For the past eight years, Westminster College, a nonprofit college in Salt Lake City with 2,500 students, has held an annual live and silent auction to raise scholarship money. But next year, there won’t be an auction.

“Even though our auctions were successful overall, we had to admit that the staff and volunteer time involved in getting several hundred auction items donated, tracked, and presented did not measure up against the money [the auctions] raised for student scholarships,” says Kami St. John, director of annual giving at Westminster.

An August 2005 Journal of Political Economy article similarly concludes that conventional auctions are “inept fundraising mechanisms,” as wrote its authors, Jacob K. Goeree of the California Institute of Technology, Emiel Maasland of Erasmus University Rotterdam, Sander Onderstal of the University of Amsterdam, and John L. Turner of the University of Georgia.

Goeree and his colleagues explain that nonprofit auctions face a free-rider problem that ultimately reduces how much their participants bid for prizes. Participants in charity auctions, unlike those at for-profit auctions, have two motivations: to win prizes, and to support the cause. Even if they don’t succeed at winning prizes, they can still feel that they are supporting the cause. Moreover, while winning bidders get a prize and the satisfaction of helping the charity raise money, a “losing” bidder can get the satisfaction of helping to raise money without actually spending a dime. As a result, bidding is dampened, and money raised at nonprofit auctions tends to be lower than the amount generated by equivalent for-profit auctions.

Take, for example, a charity wine auction. Participant A bids $100 for a bottle of wine. If his bid is highest, he will have the satisfaction of helping the charity raise money and of enjoying the wine. But this double pleasure will cost him $100. Meanwhile, Participant B could raise the bid to $110. But even if she does not raise the price and win the wine, she can still get the singular satisfaction of watching the charity raise money – albeit at Participant A’s expense. Because Participant B can free ride on Participant A’s bid, she will not bid the amount that she would have otherwise bid in a for-profit auction, and the wine will sell at a lower price.

Even if Participant B does decide to bite the bullet and pay $110, the charity still misses out on the money that Participant A was poised to donate. As Goeree puts it, the higher bid “annihilates” the first bid.

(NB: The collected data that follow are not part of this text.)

- tetragonal ZrNbCN (space group P4mm), under uniaxial strain of +3% in the [001] direction: DFT-PBE lattice constant a 3.204 Å, lattice constant c 18.72 Å, density 7.262 g/cm³, mean distance to the nearest neighbour 2.263 Å, shortest distance from Nb to its first shell of neighbours 2.242 Å, longest distance from Nb to its first shell of neighbours 2.461 Å
- tetragonal Pd$_3$Ni$_3$Mn$_2$N$_2$ (space group P4mm), under uniaxial strain of +1.6% in the [001] direction: DFT-PBE lattice constant a 3.966 Å, lattice constant c 8.037 Å, density 8.319 g/cm³, mean distance to the nearest neighbour 2.089 Å, shortest distance from N to its first shell of neighbours 1.808 Å, longest distance from N to its first shell of neighbours 2.378 Å
- Hf2ZrNb2N5 (space group R-3m), +1% biaxial strain in the (0001) plane: DFT-PBE lattice constant a 3.207 Å, lattice constant c 38.79 Å, density 10.15 g/cm³, mean distance to the nearest neighbour 2.249 Å, shortest distance from N to its first shell of neighbours 2.236 Å, longest distance from N to its first shell of neighbours 2.320 Å
- trigonal AuCu$_9$Ga$_2$ (space group P3m1), ε$_{biax}$ = +0.8% in the (0001) plane: DFT-PBE lattice constant a 2.751 Å, lattice constant c 24.94 Å, density 9.230 g/cm³, mean distance to the nearest neighbour 2.588 Å, shortest distance from Au to its first shell of neighbours 2.751 Å, longest distance from Au to its first shell of neighbours 2.787 Å
- cubic SnZrO$_3$ (space group Pm$\bar{3}$m): DFT-PBEsol lattice constant a 4.130 Å, density 6.078 g/cm³, mean distance to the nearest neighbour 2.236 Å
- In3GaN4 (space group P3m1): DFT-PBEsol lattice constant a 3.448 Å, lattice constant c 22.48 Å, density 6.747 g/cm³, mean distance to the nearest neighbour 2.072 Å
- triclinic RbKCoF$_4$ (space group P$\bar{1}$): PBE+U lattice constant a 5.896 Å, lattice constant b 5.896 Å, lattice constant c 14.24 Å
- rhombohedral Al$_2$PAs (space group R3m), under uniaxial strain of -0.75% in the [11$\bar{2}$0] direction: DFT-PBE lattice constant a 3.971 Å, lattice constant c 19.49 Å, density 3.007 g/cm³, mean distance to the nearest neighbour 2.407 Å, shortest distance from P to its first shell of neighbours 2.386 Å, longest distance from P to its first shell of neighbours 2.414 Å
- trigonal Bi$_3$Te$_2$Se (space group P3m1), ε$_{biax}$ = -0.5% in the (0001) plane: PBE+D3(BJ) lattice constant a 4.339 Å, lattice constant c 23.47 Å, density 8.341 g/cm³, mean distance to the nearest neighbour 3.032 Å, shortest distance from Se to its first shell of neighbours 2.907 Å, longest distance from Se to its first shell of neighbours 2.923 Å
- trigonal Se (space group P3221), -1.6% biaxial strain in the (0001) plane: PBE+D3(BJ) lattice constant a 3.993 Å, lattice constant c 5.178 Å, density 5.502 g/cm³, mean distance to the nearest neighbour 2.451 Å, shortest distance from Se to its first shell of neighbours 2.451 Å, longest distance from Se to its first shell of neighbours 2.451 Å [expt.: unstrained Se (gray, hexagonal, P3121): density = 4.809 g/cm³; unstrained Se (hexagonal, P3121): a = 4.364, c = 4.959 Å (299 K, X-ray diffraction)]
- tetragonal Y$_2$CuO$_4$ (space group I4/mmm), under an applied pressure of 8 GPa: DFT-PBEsol lattice constant a 3.780 Å, lattice constant c 11.30 Å, density 6.284 g/cm³, mean distance to the nearest neighbour 2.067 Å, shortest distance from Cu to its first shell of neighbours 1.890 Å, longest distance from Cu to its first shell of neighbours 1.890 Å [expt.: Y2CuO4 (I4/mmm) at ambient pressure: a = 3.86, c = 11.72 Å (powder, X-ray diffraction)]
- orthorhombic Si$_6$C$_5$Ge (space group Pmm2): DFT-r2SCAN lattice constant a 3.137 Å, lattice constant b 9.814 Å, lattice constant c 4.536 Å, density 3.581 g/cm³, mean distance to the nearest neighbour 1.932 Å
- monoclinic B$_8$N$_7$P (space group Cm), under uniaxial strain of -0.8% in the [100] direction: DFT-PBE lattice constant a 8.739 Å, lattice constant b 2.647 Å, lattice constant c 9.240 Å, density 3.400 g/cm³, mean distance to the nearest neighbour 1.587 Å, shortest distance from B to its first shell of neighbours 1.546 Å
- Ge$_2$TeSe, free-standing 2D crystal: DFT-PBE lattice constant a 4.107 Å, lattice constant b 4.374 Å, mean distance to the nearest neighbour 2.625 Å, height between the outermost atoms 2.825 Å, shortest distance from Se to its first shell of neighbours 2.528 Å, longest distance from Se to its first shell of neighbours 2.686 Å
- Y3NiB5C2 (space group Cmcm): DFT-PBE lattice constant a 3.551 Å, lattice constant b 15.20 Å, lattice constant c 9.004 Å
- orthorhombic Sr$_4$Mn$_2$O$_7$ (space group Cmce): PBE+U lattice constant a 12.75 Å, lattice constant b 5.551 Å, lattice constant c 10.81 Å
- rhombohedral Li$_4$PCl (space group R$\bar{3}$m), ε$_{biax}$ = +1% in the (0001) plane: DFT-PBEsol lattice constant a 4.248 Å, lattice constant c 21.06 Å, density 1.425 g/cm³, mean distance to the nearest neighbour 2.455 Å, shortest distance from P to its first shell of neighbours 2.346 Å, longest distance from P to its first shell of neighbours 2.487 Å
- trigonal TaNbC (space group P3m1): DFT-PBE lattice constant a 3.129 Å, lattice constant c 24.89 Å, density 11.25 g/cm³, mean distance to the nearest neighbour 2.196 Å, shortest distance from Nb to its first shell of neighbours 2.195 Å, longest distance from Nb to its first shell of neighbours 2.201 Å
- Y2TaNbO8 (space group P2), at 8 GPa: DFT-r2SCAN lattice constant a 5.059 Å, lattice constant b 5.323 Å, lattice constant c 5.244 Å, density 6.850 g/cm³, mean distance to the nearest neighbour 1.960 Å, shortest distance from Nb to its first shell of neighbours 1.846 Å
- tetragonal Li$_2$TaNbO$_6$ (space group P4/m), under an applied pressure of 8 GPa: DFT-PBEsol lattice constant a 5.269 Å, lattice constant c 3.873 Å, density 5.926 g/cm³, mean distance to the nearest neighbour 2.019 Å, shortest distance from Nb to its first shell of neighbours 1.937 Å, longest distance from Nb to its first shell of neighbours 1.955 Å
- R-phase BFO: DFT-PBE lattice constant a 5.619 Å, lattice constant c 14.01 Å, density 8.135 g/cm³, mean distance to the nearest neighbour 2.026 Å, shortest distance from O to its first shell of neighbours 1.955 Å, longest distance from O to its first shell of neighbours 2.489 Å [expt.: a = 5.564, c = 13.835 Å (296 K, diffraction), density = 8.31 g/cm³ (polycrystal, pycnometer)]
- trigonal CuSb$_2$GaSe$_5$ (space group P3m1): PBE+D3(BJ) lattice constant a 3.897 Å, lattice constant c 15.31 Å, density 6.364 g/cm³, mean distance to the nearest neighbour 2.696 Å
- trigonal MgZn$_3$Se$_2$Te$_2$ (space group P3m1), ε$_{biax}$ = +0.8% in the (0001) plane: DFT-PBEsol lattice constant a 4.213 Å, lattice constant c 27.51 Å, density 4.976 g/cm³, mean distance to the nearest neighbour 2.533 Å, shortest distance from Te to its first shell of neighbours 2.603 Å, longest distance from Te to its first shell of neighbours 2.790 Å
- trigonal CoPdNi (space group P$\bar{3}$m1): DFT-PBEsol lattice constant a 2.587 Å, lattice constant c 12.42 Å, density 10.34 g/cm³, mean distance to the nearest neighbour 2.518 Å
- rhombohedral ScFe$_3$Co$_8$Ga$_4$ (space group R$\bar{3}$m): DFT-PBE lattice constant a 4.081 Å, lattice constant c 40.20 Å
- SnSiC2 (space group P3m1), -3% uniaxial strain along [0001]: DFT-PBEsol lattice constant a 3.340 Å, lattice constant c 15.92 Å, density 5.534 g/cm³, mean distance to the nearest neighbour 1.961 Å, shortest distance from Sn to its first shell of neighbours 2.081 Å, longest distance from Sn to its first shell of neighbours 2.153 Å
- double perovskite MgLa$_2$TiO$_6$, under an applied pressure of 9 GPa: DFT-PBE lattice constant a 5.509 Å, lattice constant b 5.523 Å, lattice constant c 9.529 Å, density 6.255 g/cm³, mean distance to the nearest neighbour 2.044 Å, shortest distance from O to its first shell of neighbours 1.947 Å [expt.: MgLa2TiO6 (P21/c): a = 5.564 Å (powder XRD, on the paper's own axes)]
- α-SnO (space group P4/nmm), -1% biaxial strain in the (001) plane: r²SCAN+D3(BJ) lattice constant a 3.763 Å, lattice constant c 4.800 Å, density 6.582 g/cm³, mean distance to the nearest neighbour 2.212 Å, shortest distance from O to its first shell of neighbours 2.212 Å, longest distance from O to its first shell of neighbours 2.212 Å [expt.: unstrained SnO (litharge type (B10), P4/nmm): a = 3.802, c = 4.836 Å (299 K); unstrained SnO (tetragonal, P4/nmm): density = 6.446 g/cm³]
- InAlGa2P4 (space group #8): DFT-PBE lattice constant a 14.74 Å, lattice constant b 3.957 Å, lattice constant c 6.872 Å, density 3.792 g/cm³, mean distance to the nearest neighbour 2.404 Å, β of the conventional cell 117.7 °
- Au5Pd3Sn8 (space group P-3m1), +0.75% biaxial strain in the (0001) plane: DFT-r2SCAN lattice constant a 4.250 Å, lattice constant c 22.41 Å, density 10.68 g/cm³, mean distance to the nearest neighbour 2.782 Å, shortest distance from Au to its first shell of neighbours 2.771 Å, longest distance from Au to its first shell of neighbours 2.876 Å
- rhombohedral trizinc tellurate (space group R3): DFT-PBEsol lattice constant a 5.204 Å, lattice constant c 13.79 Å, density 6.463 g/cm³, mean distance to the nearest neighbour 1.969 Å, shortest distance from Te to its first shell of neighbours 1.941 Å, longest distance from Te to its first shell of neighbours 1.966 Å
- trigonal Ga$_6$PN$_5$ (space group P31m): DFT-PBEsol lattice constant a 5.701 Å, lattice constant c 5.365 Å, density 5.711 g/cm³, mean distance to the nearest neighbour 1.982 Å, shortest distance from P to its first shell of neighbours 2.268 Å, longest distance from P to its first shell of neighbours 2.297 Å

Not content just to point out the shortcomings of traditional auctions, the authors describe what an ideal nonprofit fundraising auction might look like. First, it would have an entry fee to guarantee that all participants make a minimum contribution. Second, it would establish reserve prices below which the prizes will not be sold. Finally, and most radically, Goeree and his coauthors recommend that even those bidders who do not win the prize must still pay the price of their last bid – what is known as an all-pay auction. Such an auction would combine the fundraising benefits of a raffle (where all participants pay, regardless of whether they win) with the efficiency of an auction (where the bidder who values the prize most – and therefore will pay the highest price – wins).

St. John is not so sure that donors in her community would be willing to bid on prizes for which they would have to pay even if they didn’t get to take them home. “The risk of losing would keep the bidding really low, I would think,” she says. Westminster is instead exploring an online auction format, with lower costs, fewer administrative hassles, and more flexibility – a solution where everybody could win.